Thomas Elzey

In this July 22, 2014 file photo, Thomas Elzey, the president of South Carolina State University, discusses the challenges facing the historically black school during an Associated Press interview in his campus office in Orangeburg, S.C. South Carolina State University is certainly not alone among historically black colleges nationwide struggling to survive amid sharp drops in enrollment and revenue. Advocates say their collective future may rest on alumni stepping up their giving. (AP Photo/Bruce Smith, File)

ORANGEBURG, S.C. (AP) — South Carolina State University trustees have voted to fire suspended President Thomas Elzey just hours after a judge lifted his ban on ending the contract.

Trustees voted 6-1 in public with three members abstaining Monday to terminate Elzey’s contract, which has more than two years remaining. Members then immediately started meeting again in private.

Board of Trustees Chairman William Small read a prewritten motion saying Elzey was being fired based on letters trustees wrote in January and February. Those letters were not released.

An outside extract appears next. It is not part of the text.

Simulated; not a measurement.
{"formula": "Y11Al2Ge8", "space_group": "I4/mmm", "property": "orbital make-up of the electronic states", "method": {"name": "r²SCAN, with Löwdin's projections of the states", "program": "our DFT code", "known_error": "In our tests on 61 crystals, our DFT code and VASP agreed within 0.05 eV on a centre and 1 point on a share nine times in ten, but another choice of orbitals often changes a share by 10 to 60% of itself, and typically moves a centre by 0.1 eV, or by 0.3 for an early metal's d and 0.7 for a metal's p."}, "notes": ["Our DFT code projects the states on free atoms' orbitals, made orthogonal by Löwdin's method, and our own script averages over energy, so counts and shares are approximate.", "A shell's centre is the mean energy of the middle 80% of its filled states, over all its element's atoms, and its marks are the means around their 10% and 90% points. Its count includes its share of the bonds, so a formally empty shell has one too.", "Energies are from the Fermi level, and states are counted down to −17 eV. A shell may have gaps between its marks, so its centre is a mean and needn't be a level. Weight in a distant band can pull a mark far out, and the centre too.", "Densities of states are of both spins, and are converged to about 5%, except beside narrow peaks and in dips. Those at the Fermi level are averaged over about 0.1 eV, so beside a steep edge they take in its tail.", "The rest of the states lies in shells that aren't named, such as most elements' outer s, or in no orbital, as between the atoms. Most metals' empty p shells aren't projected on, so their neighbours' counts and shares take in part of that weight.", "The d shell of Y is wide enough to take in part of the neighbours' states, so its weight in the filled states and at the Fermi level can be too high."], "values": {"filled_shells": {"Y 4d": {"electrons_per_atom": 2.0, "centre_eV": -2.2, "lower_mark_eV": -6.8, "upper_mark_eV": -0.5}, "Al 3p": {"electrons_per_atom": 2.2, "centre_eV": -2.45, "lower_mark_eV": -6.5, "upper_mark_eV": -0.6}, "Ge 4s": {"electrons_per_atom": 1.4, "centre_eV": -8.41, "lower_mark_eV": -9.5, "upper_mark_eV": -6.0}, "Ge 4p": {"electrons_per_atom": 3.1, "centre_eV": -2.21, "lower_mark_eV": -4.0, "upper_mark_eV": -1.0}}, "states_at_the_fermi_level_per_eV_per_atom": 0.37, "mean_states_per_eV_per_atom_in_ranges_from_the_fermi_level": {"−1.5 to 0 eV": 0.52, "−0.3 to 0 eV": 0.37, "0 to 0.3 eV": 0.58, "0 to 1.5 eV": 0.57}, "shares_at_the_fermi_level_percent": {"Y 4d": 74, "Ge 4p": 12, "Al 3p": 8, "Ge 4s": 1, "the rest": 6}, "states_at_the_fermi_level_per_eV_per_atom_of_its_element": {"Y 4d": 0.51, "Al 3p": 0.3, "Ge 4s": 0.008, "Ge 4p": 0.12}}, "structure": {"cell": {"a": 11.021, "c": 16.301}, "sites": [["Y", "4e", 0, 0, 0.335], ["Y", "8h", 0.1755, 0.1755, 0], ["Y", "16n", 0, 0.2521, 0.1909], ["Y", "16n", 0, 0.3306, 0.3987], ["Al", "8h", 0.3796, 0.3796, 0], ["Ge", "4d", 0, 0.5, 0.25], ["Ge", "4e", 0, 0, 0.1198], ["Ge", "8i", 0.3541, 0, 0], ["Ge", "16m", 0.206, 0.206, 0.3234]], "relaxed_in": "r²SCAN", "starting_structure": "a calculated one from the Materials Cloud three-dimensional crystals database, as copied in the data set Massive Atomic Diversity"}, "ground_state": {"method": "r²SCAN", "program": "our DFT code", "energy_above_hull_meV_per_atom": 20, "magnetic_order": "none"}, "notes_on_the_results": {"notes": ["Within 1.5 eV of the Fermi level the density of states, per eV and atom and averaged over about 0.1 eV, is highest (0.97) at the lower end of that range. Within 1.5 eV of the Fermi level it is lowest (0.23) at −0.60 eV."]}, "run_times": {"this_property": ["Our DFT code, r²SCAN single point with density of states (42 atoms, 5×5×5 k-mesh, 8×8×8 k-mesh for the density of states): 4.1 min on 16 vCPUs (AMD EPYC)."]}}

A judge lifted his ban preventing South Carolina State University trustees from firing suspended school president Thomas Elzey on Monday, just hours before the likely lame duck board was scheduled to meet.

Elzey’s contract with the school allows him to be fired for any reason as long as he’s paid what he’s owed, Circuit Judge Edgar Dickson said in the decision overturning the ban he put on firing Elzey less than two weeks ago.

University trustees were holding a previously scheduled telephone meeting at 3 p.m. Monday to discuss the school’s organizational chart and fundraising campaign. Their attorney Ken Childs said the ruling would be discussed in private.

Firing Elzey without cause would cost the financially strapped university around $425,000, according to an estimate from state economic advisers. The school owes about $11 million in unpaid bills. Its total debt, when outstanding bonds are included, exceeds $83 million, legislators have said.

In this July 22, 2014, file photo, flags fly at the entrance to South Carolina State University in Orangeburg, S.C. The president of the Thurgood Marshall College Fund says a short-lived state legislative proposal to close the school may serve as a wake-up call to historically black colleges nationwide struggling to survive amid sharp drops in enrollment and revenue. (AP Photo/Bruce Smith, File)

The judge urged trustees to be careful, saying they should try to avoid unnecessary liability and follow due process in whatever they choose to do next, according to his order.

Elzey was hired on a 6-5 vote in spring 2013. Trustees gave him a favorable review last year. But that was before State House members last month suggested temporarily shutting the school after suggesting that Elzey wasn’t entirely honest about the school’s financial troubles.

On Feb. 12, trustees reiterated they backed Elzey. Eleven days later they put him on administrative leave without explanation.

Elzey sued the trustees for breach of contract, and Dickson banned them from firing the suspended president earlier this month. But after a hearing last week, the judge changed his mind, agreeing with Childs that Elzey’s contract allows him to be fired without cause as long as he gets the money in the contract.

The trustees’ days on the board are likely numbered. Both the House and Senate have approved proposals to fire all the trustees, nearly on unanimous votes. Both sides are currently trying to hash out differences in their plans, such as how the new trustees would be chosen.